Bob George

Bob George

Bob George

Co-Founder & Director | ARChive of Contemporary Music

George is the Co-Founder and Director of the ARChive of Contemporary Music. The initial donation of 47,000 discs that began ARC came from his personal collection. Mr. George came to New York City in 1974 as a visual arts student at the Whitney Museum Studio Program. From 1975 to 1979, he co-directed performance artist Laurie Anderson’s stage show, and his record label, One Ten Records, released the first commercial compilation of audio work by visual artists, Airwaves, that included the initial recordings of Ms. Anderson and unreleased work by Meredith Monk. In 1980 he received a tiny National Endowment Grant to produce recordings by visual artists.  He released Laurie Anderson’s first single “O’Superman,” on his independent One Ten Records, that reached #2 on the UK pop charts. He has produce singles and remixes for Dr. John, Orchestra Jazira (UK/Ghana) and Sonny Okuson (Nigeria).

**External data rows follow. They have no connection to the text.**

First-principles data

crystal & system & method & result \\
\hline
aqueous [In(C2H4N4)(H2O)5]³⁺ & octahedral, singlet, ligand bound by 1 ring N, protonated at ring N; ligand, in any protonation state: 3-amino-1,2,4-triazole & ωB97M-V/SMD//B3LYP-D4 with no outer waters & In-N(ring) bond order (Wiberg) 0.45; In–O_w Wiberg bond index (min) 0.31; maximum In–OH₂ Wiberg bond index 0.32 \\
aqueous [In(C3H4N2)2(H2O)4]³⁺ & octahedral, singlet, ligand bound by 2 ring N, protonated at ring N ×2; ligand, in any protonation state: pyrazole & ωB97M-V/SMD//B3LYP-D4 with no outer waters & In-N(ring) bond order (Wiberg) 0.43; In–O_w Wiberg bond index (min) 0.29; maximum In–OH₂ Wiberg bond index 0.31 \\
[In(C2H3N3)2(H2O)4]³⁺ in aqueous solution & octahedral, singlet, ligand bound by 2 ring N, protonated at ring N ×2; ligand, in any protonation state: 1,2,4-triazole & ωB97M-V/SMD//B3LYP-D4 with no outer waters & In-N(ring) bond order (Wiberg) 0.41; indium–water Wiberg bond order (WBO) 0.30 \\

As a consultant, Mr. George selected soundworks for the Paris Biennale (1981, 1983), New Music America (1984), Arts & Events at NYC’s World Financial Center (1985–1989) and produced an occasional survey of new American pop and experimental music for the BBC, UK, as part of “The John Peel Show” (1982–1985). He is the author of Volume, the first comprehensive discographical reference work on Punk and New Wave music, was a contributor to Goodtime Kings by Billy Bergman, the first American book on contemporary African Pop, has written very little for the Village Voice, Playboy, Creem, Elle, Spin, Saveur and Billboard, and was the music editor for Benetton’s Colors magazine. He has consulted or contributed to many film projects including Martin Scorsese’s The Last Temptation of Christ and Goodfellas, Tom Hanks’ That Thing You Do, Ken Burns’ Baseball and Jonathan Demme’s Something Wild, Beloved and The Manchurian Candidate.  From 2015 – 2019 Mr. George worked with the Internet Archive in San Francisco as the Curator of sound collections and helped orchestrate massive digitization projects, including 3,000 music books, 150,000 78rpm discs and more than 250,000 CD from ARC’s collection.